All through the winter German troops had been shifting from the Eastern to the Western front, and now, in the spring of 1918, the jaded enthusiasm of hungry, weary, and bleeding Germany was lashed up for the one supreme effort that was really and truly to end the war. For some months American troops had been in France, but the bulk of the American army was still across the Atlantic. It was high time for the final conclusive blow upon the Western front, if such a blow was ever to be delivered. The first attack was upon the British in the Somme region. The not very brilliant cavalry generals who were still in command of a front upon which cavalry was a useless encumbrance, were caught napping; and on March 21st, in "Gough's Disaster," a British army was driven back in such disorder as no British army had ever known before. Thousands of guns were lost, and scores of thousands of prisoners. Many of these losses were due to the utter incompetence of the higher command. No less than a hundred tanks were abandoned because they ran out of petrol! The British were driven back almost to Amiens.[1] Throughout April and May the Germans rained offensives on the Allied front. They came near to a break through in the north, and they made a great drive back to the Marne, which they reached again on May 30th, 1918.
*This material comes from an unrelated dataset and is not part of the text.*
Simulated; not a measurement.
{"formula": "NaTl3Th2Te6", "space_group": "C2/m", "property": "relaxed structure and formation energy", "method": {"name": "r²SCAN+rVV10", "program": "our DFT code"}, "notes": ["A learned potential took the relaxation's first steps, and DFT finished it. No distortion of lower symmetry was looked for, except any that an order of spins or orbitals brings, so the crystal may be unstable against one.", "The values with spin–orbit coupling rest on a further run, with no atom moved. All the others leave it out. In our tests on ThN and ThTe, the coupling raised the formation energy by 0.01 eV per atom in our DFT code, but by 0.06 and 0.03 in VASP.", "The hull is built from a list of measured and predicted phases of these elements, in the same method. Most of those were relaxed by a learned potential and then loosely by DFT, which in a few left the potential's cell as it was.", "In our tests the cohesive energies of Th to Cm missed by up to 1 eV per atom.", "Without spin–orbit coupling, which lowers free atoms of Tl, Pb, Bi and Po, the cohesive energy is too high.", "A label such as Tl1 counts that element's sites, in the structure's order.", "The formation energy is relative to bcc Na, hcp Tl, fcc Th and trigonal Te.", "Our list of phases has no other structure of this formula, so none was compared.", "Thorium has no stable isotope, so this crystal is radioactive.", "The gap in r²SCAN+rVV10 is typically 20 to 30% too narrow, by our tests."], "values": {"formation_energy_eV_per_atom": -1.031, "energy_above_hull_meV_per_atom": 3, "cohesive_energy_eV_per_atom": 4.02, "band_gap_eV": 1.42, "gap_is_direct": false, "least_direct_gap_eV": 1.67, "density_g_per_cm3": 7.16, "volume_Å3_per_atom": 36.08, "magnetic_order": "none", "formation_energy_with_spin_orbit_eV_per_atom": -0.995, "band_gap_with_spin_orbit_eV": 1.33, "least_direct_gap_with_spin_orbit_eV": 1.55, "dimensions_of_bonding": 3, "is_polar": false, "nearest_neighbours_Å": {"Th–Te": 3.12, "Na–Te": 3.23, "Tl–Te": 3.39}, "neighbours": {"Na": "6 Te (2 at 3.23 and 4 at 3.30 Å) [NaTe₆ octahedron, angles 87 to 93°]", "Tl1": "6 Te (2 at 3.40 and 4 at 3.48 Å) [TlTe₆ octahedron, angles 81 to 99°]", "Tl2": "6 Te (2 at 3.39 and 4 at 3.48 Å) [TlTe₆ octahedron, angles 80 to 102°]", "Th": "6 Te (2 at 3.12 and 4 at 3.14 Å) [ThTe₆ octahedron, angles 86 to 93°]", "Te1": "2 Th at 3.12 Å, 1 Na at 3.23 Å and 3 Tl (1 at 3.40 and 2 at 3.48 Å)", "Te2": "2 Th at 3.14 Å, 1 Na at 3.30 Å and 3 Tl (1 at 3.39 and 2 at 3.48 Å)"}, "lowest_mixture_of_other_formulas": [{"formula": "Tl2ThTe3", "space_group": "C2/m", "share_of_atoms": 0.75, "formation_energy_eV_per_atom": -0.927, "structure_is_from": "Alexandria"}, {"formula": "Na2ThTe3", "space_group": "C2/m", "share_of_atoms": 0.25, "formation_energy_eV_per_atom": -1.354, "structure_is_from": "Alexandria"}], "energy_above_that_mixture_meV_per_atom": 3}, "structure": {"cell": {"a": 7.88, "b": 13.615, "c": 8.474, "beta": 107.75}, "sites": [["Na", "2a", 0, 0, 0], ["Tl", "2d", 0, 0.5, 0.5], ["Tl", "4h", 0, 0.1614, 0.5], ["Th", "4g", 0, 0.3326, 0], ["Te", "4i", 0.2741, 0, 0.7832], ["Te", "8j", 0.2503, 0.3255, 0.7743]], "relaxed_in": "r²SCAN+rVV10", "before_relaxation": {"source": "a calculated one, made by putting other elements into a structure from the Materials Project or the Crystallography Open Database and relaxing it with the learned potential PET-OMat", "space_group": "C2/m", "cell": {"a": 7.983, "b": 13.843, "c": 8.595, "beta": 108.21}, "sites": [["Na", "2a", 0, 0, 0], ["Tl", "2d", 0, 0.5, 0.5], ["Tl", "4h", 0, 0.1631, 0.5], ["Th", "4g", 0, 0.3329, 0], ["Te", "4i", 0.2781, 0, 0.785], ["Te", "8j", 0.2492, 0.3236, 0.7784]]}}, "notes_on_the_results": {"notes": ["Through its 6 Te, Na shares edges with 6 Tl and 6 Th, and corners with 6 Tl. Through its 6 Te, each Tl shares edges with 2 Na, 6 Tl and 4 Th, and corners with 2 Na and 4 Th. Through its 6 Te, Th shares edges with 3 Na, 6 Tl and 3 Th, and corners with 6 Tl.", "No moments survive from a start with parallel spins.", "The band gap is indirect, from the zone-boundary point k = (0, 0, 0.5) to the zone-boundary point k = (0.5, 0.5, −0.5). The least direct gap lies at the zone-boundary point k = (0, 0, 0.5). Here k is in the reciprocal axes of the conventional cell."], "on_the_method": {"known_error": "On compounds with a large volume per atom in our tests, it missed measured formation enthalpies by 0.06 eV per atom and volumes by 1.7% on average. Its competing phases and elements may have used any of our builds. Put on one zero, their energies agreed within 0.13 meV per atom in nine of ten, but about one magnetic run in fifty ended in another state."}}, "run_times": {"relaxation_and_ground_state": ["The learned potential PET-MAD, first guess at the structure, which DFT may not use (12 atoms): 12 s on 4 vCPUs (Intel Xeon).", "Our DFT code, r²SCAN+rVV10 single point, 2 runs (12 atoms): 9 s (18 k-points) and 13 s (3×3×3 k-mesh, spin-polarised) on 4 vCPUs (Intel Xeon 6975P-C).", "Our DFT code, r²SCAN+rVV10 relaxation, 2 runs (12 atoms): 24 s (100 k-points, 2 steps) and 29 s (3×3×3 k-mesh, 6 steps) on 4 vCPUs.", "Our DFT code, r²SCAN+rVV10 single point with band energies, 2 runs (12 atoms, 3×3×3 k-mesh): 21 s (bands at 39 k-points) and 61 s (bands at 81 k-points) on 4 vCPUs.", "Our DFT code, r²SCAN+rVV10+SOC single point with band energies (12 atoms, 18 k-points, bands at 12 k-points): 26 s on 4 vCPUs (AMD EPYC 9R45).", "Together these used 13 vCPU-minutes."]}}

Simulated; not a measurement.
{"formula": "CaNi2(P2O7)2", "space_group": "P1", "property": "refractive index and optical absorption", "method": {"name": "r²SCAN+U by independent particles, moved to HSE06's gap, without excitons, local fields, phonons or spin–orbit coupling", "program": "dft", "known_error": "We have no test on magnets, and in our tests on 54 other crystals with direct gaps over 1.2 eV, it missed the refractive index measured below the gap by 3% on average."}, "notes": ["HSE06 can hold up moments and open a false gap in a compound that is really a metal, as many with one d electron or a mixed valence are.", "The onsets share the error of HSE06's gap. In our tests on 44 magnetic insulators of 3d metals, HSE06 missed the measured gap, mostly an edge of absorption, by 0.7 eV on average, and was usually too wide.", "The remaining notes are on the crystal's structure and ground state.", "In our tests on oxides, the gap in r²SCAN with a U missed measured ones by 0.5 eV on average, and was about as often too wide as too narrow.", "r²SCAN+U can choose the wrong magnetic order, or give one to a crystal that really has none."], "caution": "Some of these results are doubtful; see the notes after them.", "values": {"refractive_index_at_long_wavelengths": 2.29, "electronic_permittivity": 5.25, "refractive_index_at_589_nm": 1.58, "refractive_index_at_589_nm_by_polarisation": {"at 36° from c": 1.16, "at 33° from a": 1.77, "at 42° from b": 1.97}, "birefringence_at_long_wavelengths": 1.127, "birefringence_at_589_nm": 0.811, "abbe_number": null, "onset_of_direct_absorption_at_1_per_μm_eV": 1.13, "onset_above_band_gap_eV": 0.01, "onset_of_direct_absorption_at_10_per_μm_eV": 1.15, "direct_absorption_at_589_nm_per_μm": 14, "efficiency_of_an_ideal_solar_cell_0.5_μm_thick_by_direct_absorption_percent": 32.9}, "structure": {"cell": {"a": 6.425, "b": 6.544, "c": 6.437, "alpha": 67.09, "beta": 88.53, "gamma": 84.12}, "sites": [["Ca", "1a", -0.0246, 0.0277, -0.0611], ["Ni", "1a", 0.2226, 0.1703, 0.387], ["Ni", "1a", 0.5112, 0.3751, 0.9662], ["P", "1a", 0.0057, 0.5015, 0.9343], ["P", "1a", 0.2468, 0.6386, 0.5059], ["P", "1a", 0.4892, 0.9058, 0.8459], ["P", "1a", 0.7313, 0.0556, 0.4269], ["O", "1a", 0.0703, 0.6469, 0.6802], ["O", "1a", 0.203, 0.4673, 0.4115], ["O", "1a", 0.1925, 0.3204, 0.0369], ["O", "1a", 0.2456, 0.8746, 0.3367], ["O", "1a", 0.2821, 0.0225, 0.7252], ["O", "1a", 0.4522, 0.5336, 0.6364], ["O", "1a", 0.4733, 0.6712, 1.0072], ["O", "1a", 0.5396, 0.2124, 0.3066], ["O", "1a", 0.5853, 0.0596, 0.9371], ["O", "1a", 0.6483, 0.8837, 0.6561], ["O", "1a", 0.8131, 0.922, 0.2889], ["O", "1a", 0.8247, 0.3775, 0.9159], ["O", "1a", 0.909, 0.1571, 0.4892], ["O", "1a", 0.9614, 0.6619, 0.0451]], "relaxed_in": "r²SCAN+U (U = 2.4 eV on Ni)", "starting_structure": "a calculated one from the Materials Project"}, "ground_state": {"method": "r²SCAN+U", "program": "dft", "energy_above_hull_meV_per_atom": 109, "magnetic_order": "antiferromagnetic"}, "notes_on_the_results": {"notes": ["Every transition is moved up by 0.71 eV, which makes the least direct gap 1.13 eV, as in HSE06. That is also its band gap, to within 0.02 eV.", "The transition across r²SCAN+U's least direct gap is weak: its Kane energy 2|p|²/m is 0.04 eV, as a mean over polarisations. No transition at that point up to 3.0 eV higher has a mean Kane energy of 1 eV. But absorption is strong just above that gap, so the transition across the least direct gap doesn't describe the edge.", "Some polarisation reaches 1 per μm at 1.13 eV, and at 1.26 eV all of them do, a spread of 0.14 eV. The first polarisation lies at 36° from c and the last at 46° from a, 88° apart.", "Up to 8 eV, the mean ε₂, smoothed by 0.1 eV, has peaks of 7.2 at 1.3 eV and 0.72 at 6.2 eV.", "Light of 589 nm lies above the direct gap, so the index there is the real part of a complex one, which we haven't tested and which can change fast with the wavelength. The mean index rises by 0.1816 from 656 to 486 nm, for an Abbe number of 3.2, which doesn't count, since the crystal absorbs at or near those wavelengths.", "Sunlight (AM1.5G) offers 44.0 mA/cm² above the band gap of 1.11 eV, of which a film 500 nm thick on a mirror, with no reflection at its front, absorbs 43.5. With only the radiative loss of a perfect absorber with that gap, a film's efficiency would be 32.9%. That is as uncertain as the absorption near the edge.", "The shift exceeds the gap that it corrects, so the strength of the absorption near the edge is uncertain. Where that absorption is strong, the index is uncertain too, even at long wavelengths. In a magnet one shift for all transitions is crude, and those within an ion's own shell, which colour many such crystals, are missing."]}, "run_times": {"this_property": ["HSE06 single point with band energies (42 atoms, 18 k-points, bands at 7 k-points, spin-polarised): 2.9 min on 16 vCPUs (AMD EPYC).", "r²SCAN+U single point with independent-particle optics (42 atoms, 90 k-points, 293 bands, k·p interpolation between the k-points, spin-polarised): 5.9 min on 16 vCPUs (AMD EPYC).", "r²SCAN+U single point with independent-particle optics (42 atoms, 90 k-points, 1 k-point for the optics, 78 empty bands, spin-polarised): 3.8 min on 16 vCPUs (AMD EPYC).", "Together these used 3.3 vCPU-hours."]}}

This was the climax of the German effort. Behind it was nothing but an exhausted homeland. Fresh troops were hurrying from Britain across the Channel, and America was now pouring

  1. "I found a general opinion among officers and men under the command of the Fifth Army that they had been victims of atrocious staff work, tragic in its consequence. From what I saw of some of the Fifth Army staff officers, I was of the same opinion. Some of these young gentlemen, and some of the elderly officers, were arrogant and supercilious, without revealing any sign of intelligence. If they had wisdom, it was deeply camouflaged by an air of inefficiency. If they had knowledge, they hid it as a secret of their own. General Gough in Flanders, though personally responsible for many tragic happenings, was badly served by some of his subordinates, and battalion officers and divisional staffs raged against the whole of the Fifth Army organization, or lack of organization, with an extreme passion of speech."—Philip Gibbs, Realities of War.